Historically, the Burroughs B4900 mainframe MVA (Move Alpha) instruction could do both
of the above overlapping move operations if necessary.

On 2022-10-04, BGB <cr88192@gmail.com> wrote:
> In some cases, one "actually needs" a copy operation that will turn the
> output into a repeating pattern of bytes whenever one forward-copies a
> chunk of memory over the top of itself.

You mention this in the context of LZ77 deflate, but I don't see
any such thing in zlib sources. There is a zmemcpy which
in some cases is just a macro for memcpy.

Is Adler missing some clue or something?

> Also it can be used as a way to implement a "multi byte memset", say for
> example, if one wants a fast way to flood-fill a chunk of memory with
> 0xDEADBEEF or similar, ...

A multi-byte memset that is reading from the area where it is writing
seems inefficient, particularly if the memory is cache-cold,
since it will actually be sucking the memory into the processor's
caches only to turn around a blast it out again.

You really want an actual multi-byte memset for that use case.

--
TXR Programming Language: http://nongnu.org/txr
Cygnal: Cygwin Native Application Library: http://kylheku.com/cygnal

On 10/4/2022 8:43 AM, Scott Lurndal wrote:
> BGB <cr88192@gmail.com> writes:
>> On 10/3/2022 4:10 PM, Scott Lurndal wrote:
>>> Kaz Kylheku <864-117-4973@kylheku.com> writes:
>>>> On 2022-10-03, BGB <cr88192@gmail.com> wrote:
>>>
>
>>> Why would someone want to use memcpy for an overlapping
>>> move when memmove is available to handle the overlap cases?
>>>
>>
>> Because memmove will not have the needed semantics in some cases.
>>
>> In this case, memmove will always keep the original buffer contents
>> intact. For some algorithms, this is not the needed behavior.
>>
>>
>> In some cases, one "actually needs" a copy operation that will turn the
>> output into a repeating pattern of bytes whenever one forward-copies a
>> chunk of memory over the top of itself.
>
> What's that, perhaps 0.0001% of the use cases? Roll your own is probably
> best for that.
>

It is niche, granted.

Still happened commonly enough to where I ended up adding it to my C
library as an extension.

Though, the larger "platform level" API also includes things like LZ
compression and decompression functions (used for various purposes).

>>
>> Also it can be used as a way to implement a "multi byte memset", say for
>> example, if one wants a fast way to flood-fill a chunk of memory with
>> 0xDEADBEEF or similar, ...
>
> A simple loop will likely be as fast as any library function.
>
> Historically, the Burroughs B4900 mainframe MVA (Move Alpha) instruction could do both
> of the above overlapping move operations if necessary.
>

Most of this will be in the context of my ISA (BJX2) at 50 MHz.

Say:
uint32_t *pi;
pi=dest;
for(i=0; i<n; i++)
pi[i]=0xDEADBEEFU;

Will fill at around 25 MB/sec (with the loop spinning at roughly 8 clock
cycles per iteration).

Note: Compiler in this case is basically incapable of unrolling loops.
It can bundle stuff into VLIW bundles, but there is very little to
bundle in these sorts of loops (one needs a bunch of non-dependent ALU
ops and other stuff going on to effectively make much use of VLIW).

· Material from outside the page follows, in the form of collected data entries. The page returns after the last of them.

Compound; Symmetry; measured; Method; Result
KAlH4; Pnma; -; DFT-r2SCAN; "band gap pressure coefficient -133 meV/GPa; calculated volume deformation potential of the band gap aV 1.68 eV; calculated derivative of the smallest direct gap with respect to ln V 1.33 eV; K 12.7 GPa"
CdBeO2; Pna21; -; DFT-r2SCAN; "band gap pressure coefficient 14.5 meV/GPa; calculated volume deformation potential of the band gap aV -2.22 eV; calculated derivative of the smallest direct gap with respect to ln V -2.26 eV; K 153 GPa"
Rb2TlCl3; #71; -; r2SCAN+rVV10; "band gap pressure coefficient -43.4 meV/GPa; calculated volume deformation potential of the band gap aV 0.89 eV; calculated derivative of the smallest direct gap with respect to ln V 0.76 eV; K 20.6 GPa"
Cs3P7; #76; -; r2SCAN+rVV10; "band gap pressure coefficient -50.1 meV/GPa; calculated volume deformation potential of the band gap aV 0.69 eV; calculated derivative of the smallest direct gap with respect to ln V 0.63 eV; K 13.9 GPa"
ZnPd3O6; #65; -; DFT-r2SCAN; "band gap pressure coefficient 3.0 meV/GPa; calculated volume deformation potential of the band gap aV -0.60 eV; calculated derivative of the smallest direct gap with respect to ln V -0.27 eV; K 202 GPa"
3R-molybdenum sulfide selenide; #160; -; r2SCAN+rVV10; "band gap pressure coefficient -92.9 meV/GPa; calculated volume deformation potential of the band gap aV 3.66 eV; calculated derivative of the smallest direct gap with respect to ln V -0.93 eV; K 39.4 GPa"
LaCuO2; #194; LaCuO2 (delafossite, rhombohedral, R-3m): bulk modulus 154 GPa (powder, high-pressure XRD); DFT-r2SCAN; "band gap pressure coefficient 4.1 meV/GPa; calculated volume deformation potential of the band gap aV -0.44 eV; calculated derivative of the smallest direct gap with respect to ln V 0.14 eV; K 107 GPa"
perovskite cerium scandate; -; bulk modulus 177 GPa (orthorhombic perovskite, 300 K, synchrotron powder XRD); r2SCAN+U; "band gap pressure coefficient -4.9 meV/GPa; calculated volume deformation potential of the band gap aV 0.83 eV; calculated derivative of the smallest direct gap with respect to ln V 0.63 eV; relative change in magnetic moment per unit volumetric strain, (dM/M)/(dV/V) 0.08; K 169 GPa"
SrAg2Se2; #166; -; DFT-r2SCAN; "band gap pressure coefficient 7.8 meV/GPa; calculated volume deformation potential of the band gap aV -0.40 eV; calculated derivative of the smallest direct gap with respect to ln V -0.40 eV; K 51.6 GPa"
MnCrGeF6; #9; -; r2SCAN+U; "band gap pressure coefficient -115 meV/GPa; calculated volume deformation potential of the band gap aV 1.61 eV; calculated derivative of the smallest direct gap with respect to ln V 1.60 eV; relative change in magnetic moment per unit volumetric strain, (dM/M)/(dV/V) 0.02; K 14.1 GPa"
NaC2O3N2H3; P21/m; -; DFT-r2SCAN; "band gap pressure coefficient -43.2 meV/GPa; calculated volume deformation potential of the band gap aV 1.05 eV; calculated derivative of the smallest direct gap with respect to ln V 1.05 eV; K 24.3 GPa"
Hf3SiO8; #215; -; DFT-r2SCAN; "band gap pressure coefficient 18.1 meV/GPa; calculated volume deformation potential of the band gap aV -4.59 eV; calculated derivative of the smallest direct gap with respect to ln V -4.72 eV; K 253 GPa"
SiAsS; #2; -; r2SCAN+rVV10; "band gap pressure coefficient 8.0 meV/GPa; calculated volume deformation potential of the band gap aV -0.15 eV; calculated derivative of the smallest direct gap with respect to ln V 0.99 eV; K 18.5 GPa"
Cu2ZrSe2S; #12; -; DFT-r2SCAN; "band gap pressure coefficient -52.8 meV/GPa; calculated volume deformation potential of the band gap aV 2.40 eV; calculated derivative of the smallest direct gap with respect to ln V 0.79 eV; K 45.4 GPa"
GdBi2O4Br; P4/mmm; -; DFT-r2SCAN; "band gap pressure coefficient -38.0 meV/GPa; calculated volume deformation potential of the band gap aV 2.47 eV; calculated derivative of the smallest direct gap with respect to ln V 2.16 eV; relative change in magnetic moment per unit volumetric strain, (dM/M)/(dV/V) 0.01; K 65.2 GPa"
GdBiO4; C2/c; -; DFT-r2SCAN; "band gap pressure coefficient 15.1 meV/GPa; calculated volume deformation potential of the band gap aV -2.03 eV; calculated derivative of the smallest direct gap with respect to ln V -2.28 eV; relative change in magnetic moment per unit volumetric strain, (dM/M)/(dV/V) 0.02; K 135 GPa"
anti-PbCl2-type caesium sulfide; -; bulk modulus 6.7 GPa; r2SCAN+rVV10; "band gap pressure coefficient 215 meV/GPa; calculated volume deformation potential of the band gap aV -3.53 eV; calculated derivative of the smallest direct gap with respect to ln V -4.25 eV; K 16.4 GPa"
CaAl2P2; P63/mmc; -; DFT-r2SCAN; "band gap pressure coefficient -26.1 meV/GPa; calculated volume deformation potential of the band gap aV 1.91 eV; K 73.1 GPa"
SrSbF7; #2; -; DFT-r2SCAN; "band gap pressure coefficient 2.1 meV/GPa; calculated volume deformation potential of the band gap aV -0.07 eV; calculated derivative of the smallest direct gap with respect to ln V -0.08 eV; K 33.2 GPa"
CsY5S8; #12; -; r2SCAN+rVV10; "band gap pressure coefficient -40.3 meV/GPa; calculated volume deformation potential of the band gap aV 1.63 eV; calculated derivative of the smallest direct gap with respect to ln V 3.12 eV; K 40.4 GPa"
Ba4Lu6O13; #45; -; DFT-r2SCAN; "band gap pressure coefficient -17.7 meV/GPa; calculated volume deformation potential of the band gap aV 1.90 eV; calculated derivative of the smallest direct gap with respect to ln V 1.90 eV; K 107 GPa"
C8H12FeKN8; #15; -; r2SCAN+rVV10; "band gap pressure coefficient -49.6 meV/GPa; calculated volume deformation potential of the band gap aV 0.67 eV; calculated derivative of the smallest direct gap with respect to ln V 0.67 eV; K 13.5 GPa"
C2H8NCl; #11; -; r2SCAN+rVV10; "band gap pressure coefficient 199 meV/GPa; calculated volume deformation potential of the band gap aV -2.95 eV; calculated derivative of the smallest direct gap with respect to ln V -2.91 eV; K 14.8 GPa"
lithium manganate; #12; LiMn2O4 (cubic spinel, Fd-3m): bulk modulus 119 GPa (powder, 300 K, high-pressure synchrotron XRD); r2SCAN+U; "band gap pressure coefficient -3.2 meV/GPa; calculated volume deformation potential of the band gap aV 0.43 eV; calculated derivative of the smallest direct gap with respect to ln V 1.45 eV; relative change in magnetic moment per unit volumetric strain, (dM/M)/(dV/V) 0.29; K 132 GPa"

With 32 bits per iteration, it can't even reach full DRAM speed.

Also, the CPU is strictly in-order, so a loop with 8 cycles of latency
will always take (at least) 8 cycles to run.

This is part of why naive byte-copy loops are so slow, then one is
looking at around 11 cycles per byte.

But, they could also write:
_mset_uint64(dest, 0xDEADBEEFDEADBEEFULL);
_memlzcpy(dest+8, dest, (n-2)<<2);

And get basically "max speed".

Depends slightly on things like alignment, copy-size, and where it fits
in the cache hierarchy (fastest cases being around 290 MB/sec, for fills
within the L1 cache; this case would drop to around 180 MB/s for the L2
cache, and around 54 MB/s for external DRAM).

Though, even as slow as DRAM is, it is still faster than it would be to
fill the memory 32 bits at a time in a loop.

RAM is pretty slow in this case: Roughly 100 MB/s for unidirectional
load/store, and 56 MB/s for Swap (conjoined Load+Store). For "memset()"
style tasks, the L2 cache primarily does Swap operations.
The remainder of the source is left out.